Rezolve AI heads into its June 26 earnings print carrying one of the most charged short positioning setups in small-cap AI — high short interest, a borrow market that is still functionally tight, and a cost to borrow that has quadrupled over the past month.
Short interest has eased modestly since the June 15 spike but remains heavy. At 15% of free float — roughly 45 million shares — bears have trimmed from the early-June peak but have not meaningfully retreated. The June 19 article noted covering from 48 million shares down to 41.9 million; since then, short interest has crept back up to 45.1 million. That reversal matters: what looked like covering has stalled, and the position is rebuilding heading into the print. The ORTEX short score has climbed steadily to 83.9, its highest reading in the available window, reflecting the composite weight of elevated short interest, tight borrow, and deteriorating momentum.

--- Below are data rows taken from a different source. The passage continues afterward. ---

Simulation summary

Calculations on Mg2Rh4InSn (P4/mmm) with DFT (r2SCAN) yield a shear modulus of 86.0 GPa, a Young's modulus of 219 GPa, a Poisson ratio of 0.27, a density of 9.28 g/cm³, a hydrostatic bulk modulus of 160 GPa and a universal anisotropy index of 0.12.
Calculations on Zr5Ni2Ir (I4/mcm, No. 140) with DFT (r2SCAN) yield an interband ε2 (0.5 eV) of 93, an interband ε2 (0.75 eV) of 68, an interband ε2 (1 eV) of 57, an interband ε2 (1.25 eV) of 42, an interband ε2 (1.5 eV) of 31 and an interband ε2 (2 eV) of 22.
With r2SCAN+rVV10, we obtain for C24H22Cl2N4O6 (P-1) a shear modulus of 5.1 GPa, a Young's modulus of 13.8 GPa, a Poisson ratio of 0.37, a density of 1.62 g/cm³, a hydrostatic bulk modulus of 16.1 GPa and a universal anisotropy index of 7.4.
With hybrid DFT (HSE06), we obtain for Ag3SbSe4 (I-42m, No. 121) a theoretical least direct gap of 0.51 eV, a theoretical band gap with spin-orbit coupling of 0.42 eV and a theoretical least direct gap with spin-orbit coupling of 0.42 eV.
With DFT (r2SCAN), we obtain for CaLa3Zn4 (P4/mmm) a reflectance (450 nm) of 65 %, a reflectance (550 nm) of 62 %, a reflectance (633 nm) of 60 % and a reflectance (650 nm) of 60 %.
With DFT (r2SCAN), we obtain for AgAu5 (Amm2) an interband ε2 (0.5 eV) of 51, an interband ε2 (0.75 eV) of 11, an interband ε2 (1 eV) of 4.6, an interband ε2 (1.25 eV) of 2.7, an interband ε2 (1.5 eV) of 2.2 and an interband ε2 (2 eV) of 2.4.
With DFT (r2SCAN), we obtain for CrCoNi3 (P21/m, No. 11) a theoretical band gap of 0.00 eV.
Calculations on Ta2AuC (R-3m, No. 166) with DFT (r2SCAN) yield an energy of formation of -0.48 eV per atom.
With r2SCAN+U+rVV10, we obtain for FeIBr (P-1) a distance to the next valence band of its spin of 0.21 eV.
With DFT (r2SCAN), we obtain for Li2Pb3PuS6 (C2/m, No. 12) a volume of 23.6 Å³ per atom.
Calculations on YNiAl11 (C2/m, No. 12) with DFT (r2SCAN) yield an elastic constant (C44) of 50.2 GPa, an elastic constant (C55) of 36.5 GPa, an elastic constant (C66) of 33.9 GPa, an elastic constant (C15) of -2.9 GPa, an elastic constant (C25) of -8.6 GPa and an elastic constant (C35) of 3.4 GPa.
Calculations on Sc3Np(BO3)4 (R3, No. 146) with r2SCAN+U yield a net moment of 0.20 μB per atom.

The borrow market has eased fractionally from its worst levels — availability briefly touched 0.07% on June 12, the 52-week low, and has since recovered to 11.4%. That still leaves only around one share available for every nine already borrowed. Cost to borrow is running at 69%, down from a peak of 112% on June 15 but still roughly four times higher than it was a month ago. Any meaningful squeeze catalyst — a positive revenue surprise, for instance — would find shorts facing genuinely difficult exit conditions.
The bull-bear divide is stark. Bulls point to a reported 1,058% year-on-year revenue increase and raised 2026 estimates following a recent transaction, framing the SaaS margin story as still early-stage. Bears counter with ongoing losses, a negative ROA, a Piotroski f-score of just 3, heavy geographic concentration in the UK and Europe, and a stock that has lost roughly 0.4% over the past month despite the growth narrative. CEO Daniel Wagner bought over $3.2 million in shares at $4.00 in early April — a price meaningfully above the current $2.62 level — which reflects either conviction or a poorly timed signal, depending on which side of the debate you sit.
Historical reactions have been volatile. The four most recent earnings events produced 1-day moves ranging from -11.8% to +7.1%, and the 5-day moves swung from -3.1% to +23.8%. The print therefore arrives as a test of whether the revenue growth story is durable enough to dislodge a short base that has proven reluctant to unwind — and whether the borrow market, still far from loose, amplifies whichever direction the stock moves first.